That meeting over Jensen's kitchen table began what is probably the first widespread, managed campaign of civil disobedience the state has seen for several decades, and one of the unlikeliest. From last February, when Jensen set his trap and turned himself in to authorities, until September, when a lifelong trapper and sporting activist named Al Deeds set an instant-kill beaver trap in Moffat County and handed himself over to the local sheriff, a handful of trappers have engaged in a meticulously planned, well-funded and carefully orchestrated crusade to overturn Amendment 14, the state's three-year-old trapping ban.

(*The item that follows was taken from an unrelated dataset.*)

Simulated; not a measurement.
{"formula": "CsHoZnSe3", "space_group": "Cmcm", "property": "large polarons", "method": {"name": "r²SCAN+rVV10, by Fröhlich's model and Feynman's solution of it, from the band masses, the Born charges and the vibrations at Γ, with the response to a field in r²SCAN", "program": "our DFT code", "known_error": "In our tests on six simple semiconductors and halides, the electrons' coupling lay within 20% of the value that follows from measurements in five (listed by Devreese, arXiv:cond-mat/0004497) and was half of it in CuCl (whose measured phonon we took from memory), and holes, edges of d or f bands and compounds of Pb, Bi or Po weren't tested; none of those tests used our PAW files with 4f in the core."}, "notes": ["Spin–orbit coupling is left out. Where an edge is made of the levels of Se, other than s levels, it can change that carrier's mass severalfold, and the other values change with the mass.", "With 4f held in the core, the band edges are those of the other electrons, and the real crystal may have a 4f level between them.", "Masses are in electron masses, at the polar phonons' energy from each band edge, and α is the Fröhlich coupling. The model leaves out short-range forces, which can trap a carrier whatever its α.", "Here k is in the reciprocal vectors of the cell that is given.", "The remaining notes are on the crystal's structure and ground state.", "Ho is calculated as trivalent, with its 4f electrons held in the core, so their moment and levels are left out. Its PAW file is pslibrary's, regenerated with an added f projector that was set by agreement with VASP.", "The gap in r²SCAN+rVV10 is usually too narrow, but the 4f levels that are left out, above all Pr's and Tb's, can really lie inside a wide gap, and make the real one narrower still."], "structure": {"cell": {"a": 4.105, "b": 15.796, "c": 10.836}, "sites": [["Cs", "4c", 0, 0.2588, 0.25], ["Ho", "4a", 0, 0, 0], ["Zn", "4c", 0, 0.5407, 0.25], ["Se", "4c", 0, 0.946, 0.25], ["Se", "8f", 0, 0.3813, 0.5572]], "relaxed_in": "r²SCAN+rVV10", "starting_structure": "a measured one from the Crystallography Open Database"}, "values": {"electron_frohlich_coupling": 2.11, "electron_polaron_binding_meV": 46, "electron_polaron_mass_m_e": 0.93, "hole_frohlich_coupling": 2.25, "hole_polaron_binding_meV": 49, "hole_polaron_mass_m_e": 1.1, "mean_longitudinal_polar_phonon_meV": 21}, "ground_state": {"method": "r²SCAN+rVV10", "program": "our DFT code", "energy_above_hull_meV_per_atom": 0, "magnetic_order_without_4f_moments": "none"}, "notes_on_the_results": {"notes": ["ε∞ is 5.07 and ε₀ is 10.4, and 1/ε∞ − 1/ε₀, as a mean over directions, is 0.0996. The longitudinal polar modes that screen most lie between 12 and 30 meV.", "Electrons, at the zone-boundary point k = (0, 1, 0): the conductivity mass is 0.54, and α uses ⟨√m⟩² = 0.68. Summed over the polar modes, α is 2.11, and with a mean phonon of 21 meV the length √(ħ/2mω) is 16.3 Å. The polaron is bound by 45.9 meV, and its mass is 0.93. With the band's anisotropy, the coupling is taken to add to the polaron's mass as α = 2.68 would in a round band. By direction and band, the masses run from about 0.25 to 1.5 or more, so one mass stands for them only roughly. Another valley at Γ, 0.06 eV further from the gap, is left out.", "Holes, at Γ: the conductivity mass is 0.52, and α uses ⟨√m⟩² = 0.78. Summed over the polar modes, α is 2.25, and with a mean phonon of 21 meV the length √(ħ/2mω) is 15.3 Å. The polaron is bound by 48.8 meV, and its mass is 1.1. With the band's anisotropy, the coupling is taken to add to the polaron's mass as α = 3.39 would in a round band. By direction and band, the masses run from about 0.20 to 2.6 or more, so one mass stands for them only roughly."]}, "run_times": {"this_property": ["Our DFT code, r²SCAN+rVV10 finite-difference Γ-point phonons with their ground state (12 atoms, 81 k-points): 7.0 min on 16 vCPUs (AMD EPYC).", "Our DFT code, r²SCAN DFPT permittivity and Born charges with their ground state (12 atoms, 81 k-points, 768-point k-mesh for the field's response in a reduced basis): 4.8 min on 16 vCPUs (AMD EPYC).", "Our DFT code, r²SCAN+rVV10 single point with band energies, 2 runs (12 atoms, 48 k-points, bands at 56 k-points): 6 to 13 s each on 16 vCPUs (AMD EPYC).", "Our DFT code, r²SCAN+rVV10 single point with band energies, 2 runs (12 atoms, 48 k-points, bands at 4 k-points): 9 to 12 s each on 4 vCPUs (AMD EPYC).", "Together these used 3.3 vCPU-hours."]}}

Seesaw battles over voter-decided public policies have become familiar in Colorado. Such statutes are often passed on a wave of emotion, but some laws wanted by a majority of the public just aren't legal. In recent years, residents have seen two measures supported by voters -- Amendment 2, the 1992 anti-gay-rights initiative, and portions of Amendment 15, the campaign finance-reform initiative -- later overturned by courts.
Unlike those two initiatives, however, a ban on trapping hardly seemed controversial. For people who are unfamiliar with it, the idea of trapping can be distasteful. It can be bloody and, when viewed from the lawns of the state's growing cities, it can seem random and cruel. And to the vast majority of Coloradans, it is unfamiliar. Prior to 1996, in a busy year, maybe a few hundred residents actively trapped. In short, Amendment 14 seemed unassailable.
Yet now the state's trapping ban is poised to be erased. How did such a small group of people, promoting such an unpopular cause, get this far?
The idea of a trapping ban all started with mountain goats.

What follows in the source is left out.